What Accounts for Progress?

At the end of Reasons and Persons Derek Parfit makes some very poignant comments about the development of moral philosophy. (I’m not sure why I keep talking about this book I haven’t read it in years and don’t even work on Ethics. Indeed, I lent my last copy to my ex-girlfriend who lost it promptly after deciding not to read it.). He claims, though, that owing to the domination of ethical thought by religion there has been little opportunity for ethical theory to advance. Freed from this constraint there has been a real rise in our understanding of the ethical predicament of contemporary times. Indeed with some hard-headed thinking and a few rhetorical flourishes, a new breed of ethical philosophers could change the face of Western ethical thought. (In fact Parfit suggests, I seem to recall, that the East is already ahead of us in its understanding of personal non-identity.)

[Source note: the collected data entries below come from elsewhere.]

Learned estimates of DFT results for materials that may not exist (not first-principles results)

* orthorhombic Zr<sub>3</sub>Pd<sub>4</sub>Si<sub>4</sub> (space group Pnnm): ML-r²SCAN imaginary part of the dielectric constant due to interband transitions at 5 eV 9.3
* orthorhombic CaLa<sub>3</sub>Se<sub>4</sub> (space group Pnma): ML-r2SCAN+rVV10 imaginary part of the dielectric constant due to interband transitions at 5 eV 7.30
* tetragonal SrNi<sub>2</sub>P<sub>2</sub> (space group I4/mmm): ML-r²SCAN imaginary part of the dielectric constant due to interband transitions at 5 eV 6.95
* trigonal CuNb<sub>2</sub>S<sub>4</sub> (space group P3m1): ML-r2SCAN+rVV10 imaginary part of the dielectric constant due to interband transitions at 5 eV 10.8
* Y5AuIn4 (space group P4/mmm): ML-r²SCAN imaginary part of the dielectric constant due to interband transitions at 5 eV 6.35
* monoclinic Sc<sub>2</sub>BGeSi (space group C2/m): ML-r²SCAN imaginary part of the dielectric constant due to interband transitions at 5 eV 10.3
* orthorhombic NiPd<sub>3</sub>Ge<sub>2</sub> (space group Ibam): ML-r²SCAN imaginary part of the dielectric constant due to interband transitions at 5 eV 7.35
* tetragonal SrSc<sub>3</sub>Ga<sub>4</sub> (space group P4/mmm): ML-r²SCAN imaginary part of the dielectric constant due to interband transitions at 5 eV 6.94
* tetragonal La<sub>2</sub>NiSr<sub>3</sub>Ge<sub>4</sub> (space group P-4m2): ML-r²SCAN imaginary part of the dielectric constant due to interband transitions at 5 eV 6.87
* monoclinic Ba<sub>2</sub>AgMo<sub>6</sub>Si (space group C2/m): ML-r²SCAN imaginary part of the dielectric constant due to interband transitions at 5 eV 7.95
* tetragonal CrZrSeF<sub>2</sub> (space group P4/mmm): ML-r²SCAN imaginary part of the dielectric constant due to interband transitions at 5 eV 3.88
* trigonal Er<sub>4</sub>MgMo<sub>3</sub>C<sub>9</sub> (space group P-3m1): ML-r²SCAN imaginary part of the dielectric constant due to interband transitions at 5 eV 8.21
* F2Mg3Pd2Al (space group P2/m): ML-r²SCAN imaginary part of the dielectric constant due to interband transitions at 5 eV 3.07
* tetragonal Cu<sub>3</sub>W<sub>3</sub>Zn<sub>2</sub> (space group I-42m): ML-r²SCAN imaginary part of the dielectric constant due to interband transitions at 5 eV 11.2
* orthorhombic Ca<sub>2</sub>Pt<sub>3</sub>Zn<sub>4</sub> (space group Fmmm): ML-r²SCAN imaginary part of the dielectric constant due to interband transitions at 5 eV 5.31
* hexagonal LaC<sub>3</sub> (space group P6<sub>3</sub>/mmc): ML-r²SCAN imaginary part of the dielectric constant due to interband transitions at 5 eV 2.56
* tetragonal Zr<sub>5</sub>Ta<sub>3</sub>ZnGaN<sub>8</sub> (space group P4/nmm): ML-r²SCAN imaginary part of the dielectric constant due to interband transitions at 5 eV 6.70
* orthorhombic Ca<sub>2</sub>PdGa<sub>3</sub> (space group Pmm2): ML-r²SCAN imaginary part of the dielectric constant due to interband transitions at 5 eV 5.53
* orthorhombic Ti<sub>5</sub>NbPt<sub>4</sub> (space group Pmmm): ML-r²SCAN imaginary part of the dielectric constant due to interband transitions at 5 eV 12.2
* monoclinic La<sub>3</sub>Ag<sub>2</sub>In<sub>4</sub> (space group C2/m): ML-r²SCAN imaginary part of the dielectric constant due to interband transitions at 5 eV 7.39
* orthorhombic ScP<sub>12</sub>Sb<sub>3</sub> (space group Cmcm): ML-r²SCAN imaginary part of the dielectric constant due to interband transitions at 5 eV 11.6
* trigonal Ti<sub>2</sub>Os<sub>3</sub>Al (space group P-3m1): ML-r²SCAN imaginary part of the dielectric constant due to interband transitions at 5 eV 14.5
* monoclinic Y<sub>5</sub>PdSe<sub>4</sub> (space group C2/m): ML-r²SCAN imaginary part of the dielectric constant due to interband transitions at 5 eV 6.99
* monoclinic OsCu<sub>2</sub>Si<sub>8</sub> (space group C2/m): ML-r²SCAN imaginary part of the dielectric constant due to interband transitions at 5 eV 14.2
* hexagonal Ti<sub>4</sub>TlSbC<sub>2</sub> (space group P-62m): ML-r²SCAN imaginary part of the dielectric constant due to interband transitions at 5 eV 12.6
* Zn6Ag9Pt20Rh5 (space group Amm2): ML-r²SCAN imaginary part of the dielectric constant due to interband transitions at 5 eV 5.20
* triclinic Cu<sub>6</sub>ZnIn (space group P1): ML-r²SCAN imaginary part of the dielectric constant due to interband transitions at 5 eV 5.96
* tetragonal SrCo<sub>2</sub>Sb<sub>2</sub> (space group I4/mmm): ML-r²SCAN imaginary part of the dielectric constant due to interband transitions at 5 eV 8.38
* cubic Ca<sub>8</sub>Pt (space group Fm-3m): ML-r²SCAN imaginary part of the dielectric constant due to interband transitions at 5 eV 2.63
* NpN (space group R-3m): ML-r²SCAN imaginary part of the dielectric constant due to interband transitions at 5 eV 6.97
* triclinic Ta<sub>2</sub>AlV<sub>3</sub>B<sub>10</sub> (space group P1): ML-r²SCAN imaginary part of the dielectric constant due to interband transitions at 5 eV 10.8
* orthorhombic La<sub>5</sub>PrZrIr<sub>6</sub>Os (space group Cmmm): ML-r²SCAN imaginary part of the dielectric constant due to interband transitions at 5 eV 10.4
Estimates from a network trained on simulations for materials that may not exist (not first-principles results)

We ran ML-r²SCAN+rVV10 on a neutral silver monovacancy (V_Ag) in ordered AgGa0.5In0.5S2 [I-4, No. 82] (Ag-rich conditions) and found that its formation energy is 0.95 eV.
When Lu3InO [Pm-3m, No. 221] is calculated with ML-DFT (r2SCAN) (remark: without LO-TO splitting), the highest zone-center phonon is 366 cm-1.
When Ti4TaN4 [I4/m, No. 87] is calculated with ML-DFT (r2SCAN), the resistivity at 300 K is 35.6 μΩ cm.
When Bi3RuNb12O36 [P1, No. 1] is calculated with ML-DFT (r2SCAN), the formation energy is -2.57 eV/atom.
We ran ML-r²SCAN+U on NiCoGeO4 [Imma, No. 74] (remark: without LO-TO splitting) and found that its highest zone-center phonon is 739 cm-1.
When Rh in Cu at 900 K is calculated with ML-DFT (r2SCAN), the free energy of segregation to grain boundaries is -0.13 eV.
When Cs6PtGa4S10 [P-1] is calculated with ML-DFT (r2SCAN), the estimated band gap is 2.42 eV.
We ran ML-HSE06 + SOC on the interface of GaSb0.3125As0.6875 with Al0.75Ga0.25As0.125P0.875 grown on GaAs(001) (remark: this method failed a lab check) and found that its electron barrier from the first layer into the second is -0.24 eV.
We ran an ML model of a dielectric-dependent hybrid + SOC on the interface of SrSnO3 with KSb0.75Ta0.25O3 grown on Sr0.5Pb0.5Hf0.75Ge0.25O3(001) (remark: this method failed a lab check) and found that its hole barrier from the first layer into the second is -0.25 eV.
We ran ML-HSE06 + SOC on the interface of MgSe0.0625S0.9375 with GaSb0.6875P0.3125 grown on InP(001) (remark: this method failed a lab check) and found that its hole barrier from the first layer into the second is -2.39 eV.
When a silver interstitial (Ag_i) in Ag3TaSe4 [P-43m, No. 215] is calculated with ML-DD-RSH-CAM (remark: further charges may be stable), the transition level above valence band (+1/0) is 2.41 eV.
We ran ML-r²SCAN+rVV10 on a single P ↔ Mo site swap in Mo2Sb3P2 [P3m1, No. 156] (charge: 0) and found that its energy to exchange two nearby atoms is 3.98 eV.
We ran ML-DFT (r2SCAN) on Ag2V3S6 [P63/mmc, No. 194] and found that its bulk modulus is 70 GPa.
We ran ML-DFT (r2SCAN) on a-HfSiO4 with a V3Ni overlayer (remark: a learned potential made the glass; this method failed a lab check) and found that its effective work function is 4.19 eV.
We ran ML-DFT (r2SCAN) on Pd4Li7MgCo4 [P-43m, No. 215] and found that its estimated band gap is 0.00 eV.
When a single Pt ↔ Ru site swap in Ca2PtRu3C4 [P-4m2, No. 115] (charge: 0) is calculated with ML-DFT (r2SCAN), the energy to exchange two nearby atoms is 0.36 eV.
We ran ML-DFT (r2SCAN) on the (111) surface of Mn5O8 [C2/m] and found that its ionization potential is 5.74 eV.
We ran ML-r²SCAN+rVV10 on amorphous Ti0.76Al0.24O1.611N0.179 (remark: a learned potential made the glass) and found that its formation energy is -3.10 eV/atom.
When RuSi(100) [P213] deposited on GaSb(110) [F-43m] is calculated with ML-r²SCAN+rVV10 (remark: this method failed a lab check), the work of separation is 1.83 J/m².
We ran ML-r²SCAN+rVV10 on amorphous Zr0.4La0.29Mg0.23Hf0.08O1.349N0.184 (remark: a learned potential made the glass) and found that its Young's modulus is 112 GPa.
When MnNb2Tl8NiO12 [R-3, No. 148] is calculated with ML-hybrid DFT (HSE06), the estimated band gap is 2.04 eV.
We ran ML-r²SCAN+rVV10 on Hg5Te4O [R3m, No. 160] and found that its bulk modulus is 44.3 GPa.
We ran ML-hybrid DFT (HSE06) on an oxygen substitutional on phosphorus (O_P) in ordered In0.5Al0.5P [I-42d, No. 122] (remark: further charges may be stable) and found that its transition level above valence band (+1/0) is 1.33 eV.
When amorphous Si94Al6 oxynitride with 31% N is calculated with ML-DFT (r2SCAN) (remark: a learned potential made the glass), the estimated gap with tail states is 3.84 eV.
When LaCN2 [P2, No. 3] is calculated with ML-DD-RSH-CAM, the estimated band gap is 2.41 eV.
When Mg(10-10)/single-layer WS2 is calculated with ML-r²SCAN+rVV10, the unrelaxed work of separation is 0.50 J/m².
We ran ML-DFT (r2SCAN) on Li6NO5I [C2, No. 5] (remark: without LO-TO splitting) and found that its highest zone-center phonon is 1266 cm-1.
We ran ML-r²SCAN+rVV10 on In3Ga9Sb4As8 [P-3m1, No. 164] and found that its shear modulus is 36.1 GPa.
When Ba3Ga2Ge4 [C2/m] is calculated with ML-DFT (r2SCAN), the shear modulus is 33.6 GPa.
We ran ML-r²SCAN+rVV10 with HSE06 band edges on Cd(0001) on SrF2(111) (fluorite structure) and found that its electron barrier is 3.25 eV.
When Fe2GaSi [P4/mmm, No. 123] is calculated with ML-DFT (r2SCAN), the mean linear thermal expansion at 300 K is 10.1 ppm/K.
When Mn solute in Cu at 450 K is calculated with ML-DFT (r2SCAN), the free energy of segregation to grain boundaries is -0.24 eV.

Metaphysics and epistemology has bloomed as much as moral philosophy has in the twentieth century--if not more!, but not because of the decline of religious influence. Indeed it’s widely acknowledged that since Descartes the place of Theistic beliefs in M&E has been relatively minor. So what explains the twentieth century blooming of metaphysics and epistemology (broadly conceived to include the philosophy of language)? You might think I'm wrong here but, I challenge anyone to argue that M&E didn't bloom in the second half of the 20th century: just think about the sophistication of current debates on such topics as causation, knowledge, possibilia, logical form, temporal parts, laws etc.

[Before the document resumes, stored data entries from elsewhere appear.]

{"compound": "1L-SnO/TiS2 interface", "method": "ML-r²SCAN+rVV10 with HSE06 band edges", "remark": "this method failed a lab check", "electron barrier height [eV]": 3.22}
{"compound": "NSiTe", "space_group": "Pbca", "system": "Si vacancy, in the growth that favours it most", "method": "ML-r²SCAN with HSE06 band edges", "remark": "further charges may be stable", "formation energy (EF = Eg/2) [eV]": 3.68}
{"compound": "CaPtCuGa2", "space_group": "P4/nmm", "method": "ML-DFT (PBEsol)", "predicted VBM–CBM gap [eV]": 0.00}
{"compound": "tetragonal calcium molybdenum oxide", "space_group": "I41/a", "system": "Er incorporated on the Ca sublattice, under the most favorable growth conditions for the defect", "method": "ML-r²SCAN with HSE06 band edges", "remark": "further charges may be stable", "formation energy (EF = Eg/2) [eV]": -1.18}
{"compound": "interface of KNbO3 with K0.5Ag0.5Nb0.75Sb0.25O3, coherently strained to (001)-oriented K0.5Ag0.5Nb0.75Sb0.25O3", "method": "an ML model of a dielectric-dependent hybrid + SOC", "remark": "this method failed a lab check", "conduction-band edge of K0.5Ag0.5Nb0.75Sb0.25O3 above that of KNbO3 [eV]": 0.11}
{"compound": "Si(001) with a MgRh overlayer, with O segregated at the interface", "method": "ML-r²SCAN with HSE06 band edges", "remark": "this method failed a lab check", "electron barrier height [eV]": 0.58}
{"compound": "monoclinic Ta6Ru5Pd", "space_group": "Cc", "method": "ML-hybrid DFT (HSE06)", "predicted VBM–CBM gap [eV]": 0.00}
{"compound": "Se solute in Cu at 900 K", "method": "ML-DFT (r2SCAN)", "intergranular segregation free energy [eV]": -0.78}
{"compound": "P-3m1 La2O3(0001) deposited on Cmcm La3TaO7(001)", "method": "ML-r²SCAN+rVV10 with HSE06 band edges", "valence-band edge of La2O3 above that of La3TaO7 [eV]": -0.02}
{"compound": "tetragonal Rb2HgCdP2", "space_group": "P-4m2", "method": "ML-r²SCAN+rVV10", "electron band mass [m₀]": 0.115}
{"compound": "monoclinic Ca2Pd2Ga", "space_group": "C2/c", "system": "neutral Ca vacancy, Ca-rich regime", "method": "ML-DFT (r2SCAN)", "defect formation enthalpy ΔHf [eV]": 2.36}
{"compound": "orthorhombic CaErPt2In4", "space_group": "Amm2", "method": "ML-DFT (r2SCAN)", "free-carrier plasma frequency [eV]": 4.28}
{"compound": "cubic MgZrRhPd", "space_group": "F-43m", "method": "ML-DFT (r2SCAN)", "heat of formation [eV per atom]": -0.75}
{"compound": "a-SiO2/a-HfO2 interface with Sr–Ce oxide interlayer (cation ratio 75:25)", "method": "ML-DFT (r2SCAN)", "remark": "a learned potential made the glass; this method failed a lab check; the HfO2 is largely crystalline", "threshold voltage shift [V]": -0.912}
{"compound": "cubic barium metastannate", "space_group": "Pm-3m", "system": "H in an interstitial position", "method": "ML-hybrid DFT (HSE06)", "remark": "further charges may be stable", "charge-state transition level (+/0) referenced to the VBM [eV]": 2.53}
{"compound": "trigonal Rb2W3Se9(TeSe3)", "space_group": "P31c", "system": "calculated at 300 K", "method": "ML-DFT (r2SCAN)", "lattice thermal conductivity κ_pure of isotopically pure material [W m⁻¹ K⁻¹]": 0.49}
{"compound": "β-Ga2O3(001) with a ScNiGa2 overlayer", "method": "ML-DFT (r2SCAN)", "γ_int [J/m2]": -0.55}
{"compound": "La3CoAlS7", "space_group": "P63", "system": "La on Co's site", "method": "ML-hybrid DFT (HSE06)", "remark": "further charges may be stable", "charge-state transition level (0/−) referenced to the VBM [eV]": 2.25}
{"compound": "glassy 74La2O3-26Ta2O5 (mol%)", "method": "ML-DFT (r2SCAN)", "remark": "a learned potential made the glass", "formation energy E_f [eV per atom]": -3.36}
{"compound": "tetragonal Ca2TiIr3Ge4", "space_group": "P-4m2", "system": "Ir_Ti–Ti_Ir double antisite, charge: 0", "method": "ML-DFT (r2SCAN)", "total energy change on exchanging the positions of two nearby atoms [eV]": 0.11}
{"compound": "Ta3In2P2N2", "space_group": "P3m1", "method": "ML-r²SCAN+rVV10", "incompressibility [GPa]": 118}
{"compound": "triclinic C18H14F4I2N2S2", "space_group": "P-1", "method": "ML-r²SCAN+rVV10", "hole mass [m₀]": 6.3}
{"compound": "Pt3Ni on amorphous ZrO2", "method": "ML-DFT (r2SCAN)", "remark": "a learned potential made the glass", "work of separation W_sep without relaxation [J/m2]": 1.71}
{"compound": "orthorhombic LaNiSi3", "space_group": "Cmmm", "system": "(1 3 0) facet", "method": "ML-DFT (r2SCAN)", "E_ads of CH3 (r2SCAN) [eV]": 0.26}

I think the simple claim is answer that there are more good philosophers than ever, and that this applies to moral philosophy also. The truth is that the problems are just really tough and require a lot of great minds not just a few. Of course, the social support structure of the university, communication about ideas also helps, but I think the big improvement isn’t the decline of religious thinking but just the increase in numbers. If we can multiply even further, perhaps even the problem of free will or the surprise exam will be mere curiosity pieces.